AUSTIN, TX – A recent decision by a Louisiana appellate court to uphold the state’s “Truth in Labeling of Food Products Act” has been hailed as a victory for consumers and the agriculture industry. The 3-0 ruling by the 5th U.S. Circuit Court of Appeals in New Orleans was made in response to a constitutional challenge by plant-based meat substitute company Tofurky, which argued that the law violated its First Amendment rights to free speech.
The Louisiana law applied to a range of agricultural products, providing definitions for terms like “meat,” “beef,” “pork,” “poultry,” and “rice.” It prohibited plant-based products from being called meat, non-rice products from being called rice, and sugar alternatives from being called sugar. Proponents of the law argue that it helps to prevent confusion and misrepresentation, while opponents claim that it is overly restrictive and limits consumer choice.
In 2020, Tofurky brought a lawsuit against the Commissioner of Agriculture and Forestry in Louisiana, claiming that it operated under a continuous threat of enforcement due to the state’s food labeling law. At that time, the U.S. District Court for the Middle District of Louisiana sided with Tofurky and ruled that the company had standing to challenge the law, which it deemed to be an unconstitutional restriction on Tofurky’s right to free speech. The state subsequently appealed the ruling.

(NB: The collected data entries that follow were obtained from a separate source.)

tetragonal Pt3FeY2Si4 in No. 115 by v2-sregTM → density of states within about 0.2 eV of the Fermi energy 0.388 states/eV per atom
Fe4ZnGaN2 in P-6m2 by r2SCAN+rVV10 → density of states within about 0.2 eV of the Fermi energy 0.424 states/eV per atom, near-E_F spin polarization -9.32 %, maximum site-projected spin moment 2.654 Bohr magnetons
LaAuZn2Si in Imm2 by r²SCAN → density of states within about 0.2 eV of the Fermi energy 0.334 states/eV per atom
cubic PbCo2Fe in No. 225 by BEEF-vdW → density of states within about 0.2 eV of the Fermi energy 1.035 states/eV per atom, avg. Fermi velocity v_F 2.100 10⁵ m/s, near-E_F spin polarization -65.58 %, VRH shear modulus G 42.14 GPa, Young's modulus E in the Hill approximation 113.9 GPa, C11 162.9 GPa
half-Heusler PdErSb by PBEsol → density of states within about 0.2 eV of the Fermi energy 2.798 states/eV per atom, avg. Fermi velocity v_F 0.673 10⁵ m/s, near-E_F spin polarization -91.50 %, maximum site-projected spin moment 2.603 Bohr magnetons
trigonal NiCo7Ir2 in No. 156, at 10 GPa by r2SCAN-L → density of states within about 0.2 eV of the Fermi energy 0.928 states/eV per atom, near-E_F spin polarization -27.59 %, maximum site-projected spin moment 1.725 Bohr magnetons
CeNi in Cmcm, +0.5% uniaxial strain along [010] by r²SCAN → density of states within about 0.2 eV of the Fermi energy 2.023 states/eV per atom, avg. Fermi velocity v_F 1.635 10⁵ m/s
TiZn2Al5 in C2/m, -1% biaxial strain in the (010) plane by PBEsol → density of states within about 0.2 eV of the Fermi energy 0.345 states/eV per atom, strain energy E_s 1.922 meV per atom, mean in-plane stress σ_∥ (positive = tensile) -1.967 GPa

Computed values

* amorphous InGaZnO4 cooled from the melt at 270 K/ps, O atom (bonded to 1 In, 1 Ga and 1 Zn; 3.30 Å from the defect) at an O vacancy holding two H (charge +2; as one H on metal and a hydroxyl; the missing O was bonded to 1 In, 1 Ga and 2 Zn; nearest metals Ga at 1.8 Å, In at 2.1 Å, Zn at 2.4 Å, Zn at 2.5 Å and In at 3.5 Å): r²SCAN (remark: such values missed their lab check; a learned potential made the glass) quadrupole coupling C_Q of ¹⁷O 5.73 MHz, field-gradient asymmetry η 0.05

DFT results

When MoMn3Si2C2 in P3m1 is calculated with r2SCAN, the shear elastic modulus is 94 GPa and the E-modulus is 244 GPa.
We ran r2SCAN on O4RuTl in I4_1/a, no. 88 and found that its maximum local magnetic moment is 0.37 μB, its net magnetization is 0.00 T and its abs((N_↑ − N_↓)/(N_↑ + N_↓)) at E_F is 0.00 %.
When Ba2P4SiTi in I-4, no. 82 is calculated with r2SCAN, the calculated minimum direct energy gap is 1.26 eV.
We ran r2SCAN+rVV10 on MgSbTe in P4/mmm, no. 123 and found that its net magnetic moment μ is 0.00 μ_B/atom.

| compound | symmetry | experiment | method | atomic volume [Å^3/atom] |
|---|---|---|---|---|
| Be7BP3 | R3m | - | r2SCAN+rVV10 | 11.1 |
| actinium(III) iodide | P63/m | - | GGA-PBEsol | 40.5 |
| U3Si | I4/mcm | volume 19.77 Å³/atom (diffraction) | GGA-PBE | 19.2 |
| zirconium(IV) oxide | I4/m | ZrO2 (P21/c): volume 11.70 Å³/atom (diffraction) | GGA-PBE | 16.5 |
| BaNi(CO3)2 | R-3c | - | r2SCAN meta-GGA | 12.2 |
| C5H2N3Cl | P1 | - | r2SCAN+D4 | 12.8 |
| KBF2(OH)2 | P212121 | - | r2SCAN+rVV10 | 11.0 |
| HgTiO3 | R-3c | - | r2SCAN meta-GGA | 11.4 |
| Sr3Mn2N4 | C2 | - | r2SCAN+rVV10 | 15.2 |
| BiCmCl6 | P-3 | - | r2SCAN+rVV10 | 24.8 |
| VCo2 | Pnma | - | GGA-PBEsol | 10.8 |
| TaVH2Se4 | Pm | - | r2SCAN+rVV10 | 16.1 |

Simulation summary

MgAuF3 in Pm-3m, on the lattice of MgHgF3 / LDA (VWN) / density of states within about 0.2 eV of the Fermi level: 0.805 states/eV per atom
Ni3SnPbS2 in R-3m, no. 166, biaxially strained by +3% in the (0001) plane, cell otherwise fixed / PBE / density of states within about 0.2 eV of the Fermi level: 0.486 states/eV per atom / energy relative to the unstrained cell: 13.04 meV/atom / mean in-plane stress, positive in tension: 3.686 GPa
CrHI in P6_3/mmc, no. 194 / PBE / density of states within about 0.2 eV of the Fermi level: 0.262 states/eV per atom / spin polarisation near the Fermi level: 100 % / largest spin moment on one atom: 3.414 μB
Sc6GaC2Bi in P4/mmm, no. 123 / LDA / density of states within about 0.2 eV of the Fermi level: 0.471 states/eV per atom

On April 12, the court found that the law did not violate Tofurky’s First Amendment rights, as it did not prevent the company from using terms like “burger” or “sausage” on its packaging. Instead, the court noted that the law simply required the company to use additional clarifying language, such as “plant-based” or “veggie.” The ruling has been seen as a victory for the agriculture industry, and will help ensure that these products are not unfairly marketed or labeled in a way that could mislead consumers.
While opponents of the law have argued that it is overly restrictive and limits consumer choice, supporters argue that it is a necessary step towards ensuring that the food industry operates with integrity and transparency as the demand for various food substitutes continues to grow.
“We are pleased with the recent decision by the U.S. Fifth Circuit Court of Appeals to uphold the state’s Truth in Labeling of Food Products Act, the purpose of which is to protect consumers from the intentional misbranding or misrepresenting of any food product as an agricultural product,” said Louisiana Department of Agriculture and Forestry Commissioner Dr. Mike Strain.
“The rice industry has been fighting against misleadingly labeled rice pretenders in the market for many years,” said Michael Klein, USA Rice vice president of marketing & domestic promotion. “There’s room for all these products in the market, but they should be called what they are to ensure consumers are able to make informed choices about the food they purchase.”